Anyway, we're arguing over definitions, so you may want to consult Wikipedia's definitions [1] [2].

[1]: https://en.wikipedia.org/wiki/Cooperative_multitasking

[2]: https://en.wikipedia.org/wiki/Preemption_(computing)#PREEMPT...

1 comments

"processes voluntarily yield control periodically or when idle or logically blocked in order to enable multiple applications to be run concurrently."

This tells me virtual threads (without forced preemption) are cooperative.

Virtual threads do not do it voluntarily. They have no knowledge or control over where they might yield. Without forced preemption, I guess you can say that as long as they don't call into the JDK in any way (including e.g. throwing exceptions) or any third-party library then they shouldn't normally expect to yield, but I don't count calling any code you haven't personally written "voluntarily yielding".

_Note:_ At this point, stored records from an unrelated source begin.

a Si dangling bond (backed by three C) near the interface of SiO2 on 4H-SiC(1-100), 0.3 Å into the 4H-SiC from interface 2, total charge 0, reaction: Si• + H2 → Si-H + H
functional: RPBE
remark: one path at one site in one model; a doubtful saddle; no saddle lies above both ends; the same calculation in HSE06 missed its lab check
energy of the transition state relative to the neutral dangling bond alone and H2 in the gas: 1.33 eV

titanium trialuminide (space group I4/mmm, tetragonal), vacancy-assisted Ta migration, substitutional on the Al site, paired with V_Al
functional: DFT (r2SCAN)
remark: not checked against measurements; a lower, disordered structure isn't counted; the host rearranges differently round the pair and the lone vacancy
solute-vacancy binding energy (positive if they attract): 0.36 eV

reaction Rh(acac)3* → Rh(CH3C(O)CC(CH3)O)(acac)2* + H* on Al/Rh-terminated RhAl(110), acac: acetylacetonate
functional: r2SCAN+rVV10//rev-vdW-DF2
remark: this method puts whole depositions too far uphill; the surface itself rearranges; close to its periodic image, so may depend on the cell's size
reaction energy (each species adsorbed separately): -2.47 eV

Al–Ti co-doped polar o-phase HfO$_2$ (Pca2_1) with Al on 12.5% and Ti on 6.25% of cation sites, compensated by vacancies on 3.12% of O sites, fully relaxed, single Hf$_{26}$Al$_4$Ti$_2$O$_{62}$ SQS
functional: DFT (r2SCAN)
remark: not checked against measurements; the polar phase is strongly distorted; uncertain, as one strain is very soft
Hill bulk modulus: 158 GPa
Hill shear modulus: 68 GPa

elementary step AlHI$_2$* → AlI$_2$* + H* at the Al/Sc-terminated (111) surface of Al$_3$Sc
functional: rev-vdW-DF2
Al-H distance in the transition state (breaking bond): 2.10 Å
magnitude of the transition state's imaginary frequency (rigid slab): 411 cm-1
net Bader charge on the adsorbate in the transition state: -1.25 e
zero-point correction to the forward barrier: -0.07 eV

amorphous InGaZnO4 of low density (5.24 g/cm³), 24 Ga atoms, defect-free, quenched sample 6
functional: HSE06 on r2SCAN geometries
remark: such values missed their lab check; a learned potential made the glass
mean size of the quadrupole coupling C_Q of ⁷¹Ga (over all): 16.4 MHz
mean size of the quadrupole coupling C_Q of ⁷¹Ga (over the 21 bonded to 4 O): 17.0 MHz
mean size of the quadrupole coupling C_Q of ⁷¹Ga (over the 3 bonded to 5 O): 12.1 MHz

diamond cubic silicon, Nb at a substitutional site, charge 0, spin 1/2, about D2d symmetry, nucleus: Si with 4 Si at 2.34 to 2.36 Å, 3.88 Å from the atom with the most spin, mean of 8 alike
functional: hybrid DFT (HSE06)
remark: the isotropic part lacks core polarization
isotropic ²⁹Si hyperfine coupling a: -25.8 MHz
axial ²⁹Si hyperfine coupling b (A∥ = a + 2b): -1.15 MHz

GeH(PH$_3$)⁺ + H + 2e⁻ channel in electron ionization of gaseous GeH$_2$(PH$_3$)
functional: r2SCAN-D4//ωB97X-D3(BJ)
remark: not checked against measurements
thermochemical threshold energy at 0 K: 9.81 eV

H_i in a-In-W-O (In:W = 14:1), structure 1, 156 atoms per cell
functional: DD-PBE0
remark: a learned potential made the glass; the activation energy is too high, to judge by measurements
long-range migration barrier from the deepest site (charge +1): 1.52 eV

bare Ru(0001), full inhibitor layer of pentanenitrile (bound by BuCN → C5H8N* + ½ H2), 1.57 nm² cell, 2.5 molecules per nm²
functional: r2SCAN+rVV10
work function: 3.71 eV

carbon (space group Fd$\bar{3}$m, cubic), uniaxial tension along [100] superimposed on a constant hydrostatic pressure of 4 GPa, other stress components relaxed, stress and strain relative to the hydrostatic state
functional: DFT (r2SCAN)
stiffness of the softest long-wavelength acoustic wave (at 20% tensile strain): 199.7 GPa
stiffness of the softest long-wavelength acoustic wave (at 27.5% tensile strain): 68.6 GPa
stiffness of the softest long-wavelength acoustic wave (at 30% tensile strain): 29.4 GPa

H atom transfer from adsorbed SiHCl$_3$ to the Si-terminated Mo$_5$Si$_3$(110) surface, leaving SiCl$_3$*
functional: harmonic transition-state theory on rev-vdW-DF2
remark: this method missed its lab check on barriers; the saddle is mainly another motion than the bond's breaking
log10 of the forward rate constant in s⁻¹ (200 °C): 11.5
log10 of the forward rate constant in s⁻¹ (300 °C): 11.7
log10 of the forward rate constant in s⁻¹ (400 °C): 11.7
log10 of the backward rate constant in s⁻¹ (300 °C, per site at unit coverages): 1.2
log10 of the reaction probability per collision from the gas (300 °C): -1.1

tetragonal barium titanate, As interstitial defect, chemical potentials referenced to the elemental phases
functional: hybrid DFT (HSE06)
remark: the perfect host is probably unstable at 0 K; a lower state may be missing; an unsure finite-size correction; not checked against measurements
formation energy with Fermi level at valence band top (charge +5): -4.17 eV

gas-phase reaction [B(NEt2)3]2 → 2 B(NEt2)3
functional: ωB97M(2)//PBE0-D3(BJ)
remark: not checked against measurements; the dimer is a loose pair
dissociation enthalpy at 298 K: 28.1 kJ/mol

gas-phase reaction SiH3N(CH3)2 → SiHN(CH3)2 + H2
functional: RPBE//PBE0-D3(BJ)
remark: the same calculation in ωB97M-V missed its lab check on main-group barriers
activation enthalpy at 298 K (one step): 224.2 kJ/mol

Si$_{0.5}$Ge$_{0.5}$(100)-(2×1) surface, each dimer atom capped by one F, etch step (*Si)SiF3 → *SiF + SiF2(g) (SiF2 leaving; once the site has reacted with 2 F2), starting bonds around one Si of the site, in Å: r(Si–F) = 1.56, 1.59 and 1.60, r(Si–Si) = 2.34, lateral cell area 1.22 nm²
functional: r2SCAN+rVV10
remark: one random arrangement of the alloy
zero-point correction to the reaction energy (to the separated products): -0.09 eV

the reaction CH2CC* → CHCC* + H* on Mo(110)
functional: rev-vdW-DF2
C-H distance in the transition state (breaking bond): 1.44 Å
magnitude of the transition state's imaginary frequency (rigid slab): 947 cm-1
net Bader charge on the adsorbate in the transition state: -1.73 e
zero-point correction to the forward barrier: -0.16 eV

amorphous Ga-Zn-O with Ga:Zn = 1:5, 60 Zn atoms, melt-quench model no. 2, without defects
functional: DFT (r2SCAN)
remark: not checked against measurements; a learned potential made the glass
mean initial-state Zn 1s binding-energy shift (of the 4 bonded to 3 O, relative to the mean of all): 0.89 eV
mean initial-state Zn 1s binding-energy shift (of the 50 bonded to 4 O, relative to the mean of all): -0.05 eV
mean initial-state Zn 1s binding-energy shift (of the 6 bonded to 5 O, relative to the mean of all): -0.16 eV

the reaction C2H5* + O* → C2H4* + OH* on Pt(111)
functional: rev-vdW-DF2
remark: not checked against measurements
reaction energy (each species adsorbed separately): -0.26 eV

the gas-phase dissociative electron attachment e⁻ + MoCl4I → MoCl4⁻ + I
functional: CCSD(T)//ωB97X-D3(BJ)
remark: not checked against measurements; a large triples correction
thermochemical threshold energy at 0 K: -2.19 eV

Sr2Cu6P5 (space group I4/mmm), r2SCAN structure
functional: DFT (r2SCAN)
mean Fermi velocity: 5.78 ×10⁵ m/s

supported In cluster of 2 atoms on α-SiO$_2$(101) (cristobalite) with 4.9 single SiOH/nm², most stable structure located, not reacted with the substrate
functional: rev-vdW-DF2
remark: the same calculation in r2SCAN+rVV10 missed its lab check
binding energy per atom against isolated adatoms (positive if bound): 0.37 eV
energy to detach one atom as an isolated adatom: 0.74 eV
binding energy per atom against free atoms (positive if bound): 0.98 eV

gaseous GaCl2(NEtMe), name: dichloro(ethylmethylamido)gallium
functional: r2SCAN-D4//ωB97X-D3(BJ)
remark: not checked against measurements
adiabatic ionization energy: 8.04 eV
adiabatic electron affinity: 1.32 eV
anion vertical detachment energy: 2.29 eV

amorphous Si2N2O with 1.7 NH2, 3.4 OH and 3.4 NH per nm², reaction NH2* + aniline → NHPh* + NH3, 1.18 nm² cell
functional: rev-vdW-DF2//r2SCAN+rVV10
remark: r2SCAN+rVV10 missed its lab check on barriers; a lower path may exist; its edge-sharing tetrahedra may be unusually reactive; one patch of a glass that a learned potential made; the slab has a lower form
activation barrier (from the adsorbed state): 1.57 eV
transition-state energy (relative to the separated reactants): 0.82 eV

Cl atom transfer from adsorbed Si$_2$Cl$_6$ to the Si-terminated CoSi$_2$(111) surface, leaving SiCl$_2$SiCl$_3$*
functional: harmonic transition-state theory on RPBE//rev-vdW-DF2
remark: the reactant is unbound in this method, so this means little
log10 of the forward rate constant in s⁻¹ (200 °C): -1.6
log10 of the forward rate constant in s⁻¹ (300 °C): 0.9
log10 of the forward rate constant in s⁻¹ (400 °C): 2.6

3C-SiC (space group F-43m), Mg on C's site, charge +4, Mg relaxed off the site, like an interstitial beside a vacancy, no free-carrier scattering
functional: PBEsol (partly with r2SCAN force constants) + T-matrix and Boltzmann transport
remark: the same calculation in r2SCAN missed its lab check on dopants that give free carriers; the defect's scattering is probably a little low; may not be converged in the phonon mesh; from a small supercell, whose images affect the defect strongly
threshold defect concentration (lowering the lattice thermal conductivity at 300 K by 10%): 1.6e+18 cm⁻³
threshold defect concentration (lowering the lattice thermal conductivity at 300 K by 50%): 3.5e+19 cm⁻³

gaseous BF3(thf), thf: tetrahydrofuran
functional: PBE0-D3(BJ)
dipole moment: 6.50 D
HOMO energy: -9.28 eV
computed HOMO-LUMO gap: 8.80 eV
zero-point energy: 348.4 kJ/mol
standard entropy at 298 K: 388 J/(mol K)
harmonic wavenumber of the strongest infrared band: 1293 cm-1

reaction Br2* → 2 Br* on Mo/Si-terminated tetragonal MoSi2(110)
functional: optB88-vdW//rev-vdW-DF2
remark: the same calculation in rev-vdW-DF2 missed its lab check; no saddle, as the path falls straight to the products; a reactant or product has no intact minimum
energy of the proposed path's top relative to the gas-phase reactant: -3.48 eV

bixbyite In2O3 (space group Ia-3), F on O's site next to a vacancy of In, charge -1, spin 1/2, on the In site with 6 O at a mean 2.19 Å, about C1 symmetry, nucleus: In with 6 O at 2.05 to 2.28 Å, 2.28 Å from the atom with the most spin
functional: PBEsol on HSE06 geometries
remark: this charge is never the stable one; the isotropic part lacks core polarization
isotropic ¹¹⁵In hyperfine coupling a: -70.4 MHz
axial ¹¹⁵In hyperfine coupling b (A∥ = a + 2b): -1.96 MHz

Fe-doped, O-deficient tetragonal HfO$_2$ (P42/nmc) with Fe on 6.25% of cation sites and compensating vacancies on 1.56% of O sites, fully relaxed, single Hf$_{30}$Fe$_2$O$_{63}$ SQS
functional: DFT-LDA
remark: not checked against measurements; the tetragonal cell is distorted, and is tetragonal only on average
shortest edge of the pseudocubic cell: 5.011 Å
middle edge of the pseudocubic cell: 5.029 Å
longest edge of the pseudocubic cell: 5.107 Å

tungsten disilicide (space group I4/mmm, tetragonal), C11b phase, tensile loading in the [100] direction with the other stresses relaxed, hydrostatic pressure fixed at 4 GPa, stress and strain measured from the hydrostatically loaded state
functional: DFT (r2SCAN)
strain enthalpy (at 1% tensile strain): 1.8 meV/atom
strain enthalpy (at 2.5% tensile strain): 10.7 meV/atom
strain enthalpy (at 5% tensile strain): 40.7 meV/atom
strain enthalpy (at 7.5% tensile strain): 86.9 meV/atom
strain enthalpy (at 10% tensile strain): 146.7 meV/atom
strain enthalpy (at 12.5% tensile strain): 218.1 meV/atom

gas-phase reaction Al(iPr-amd)(CH3)2 → Al(CH3CH(CH2)NC(CH3)NCH(CH3)CH3)(CH3) + CH4, iPr-amd: N,N'-diisopropylacetamidinate
functional: RPBE//PBE0-D3(BJ)
remark: the same calculation in ωB97M-V missed its lab check on main-group barriers
activation enthalpy at 298 K (one step): 260.1 kJ/mol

We call them preemptive with or without forced preemption -- in line, I think, with the definitions on Wikipedia -- but whatever you choose call them, the concurrency programming style is the same as that with threads today or Go's goroutines, and is different from the style of C#/JS's async/await, Kotlin's coroutines, or more explicit async code, all of which result in user code relying on knowing where yield points (possibly) are (i.e. "critical section" by default). BTW, even with OS threads, when you run transaction-handling code, as opposed to long-running computation, time-sharing preemption is the exception rather than the rule.

I think the distinction is pretty clear: either the mechanism requires cooperation by the application thread (which typically initiates the yield at a compiled-in, predefined point), or it doesn't and the runtime environment preempts it from the outside.

Virtual threads are of the former kind. (At least as long as we don't involve the forced preemption feature).

Virtual threads are not cooperative, and OS threads that process transactions are also normally preempted almost exclusively at syscalls initiated by the thread, but I can't stop you from calling them that. The important thing to remember is that you program them like OS threads or Go goroutines or Erlang processes ("interleaving can happen anywhere unless I forbid it") and not like async/await or Kotlin's coroutines or asynchronous code or Windows 3.0 ("interleaving can only happen at certain allowed, known points"), whatever you want to call these two styles.
I concur with your point about the programming model and style, but I do also maintain that "cooperative" vs. "preemptive" is not about that difference. It is a technical difference on how the system interleaves threads and whether it needs cooperation from the code running on them, and not on the programming model and critical sections.

For the distinction you have in mind, I see the terms "colored" vs. "non-colored functions" to be used the most, and they are both within the "cooperative multithreading" space.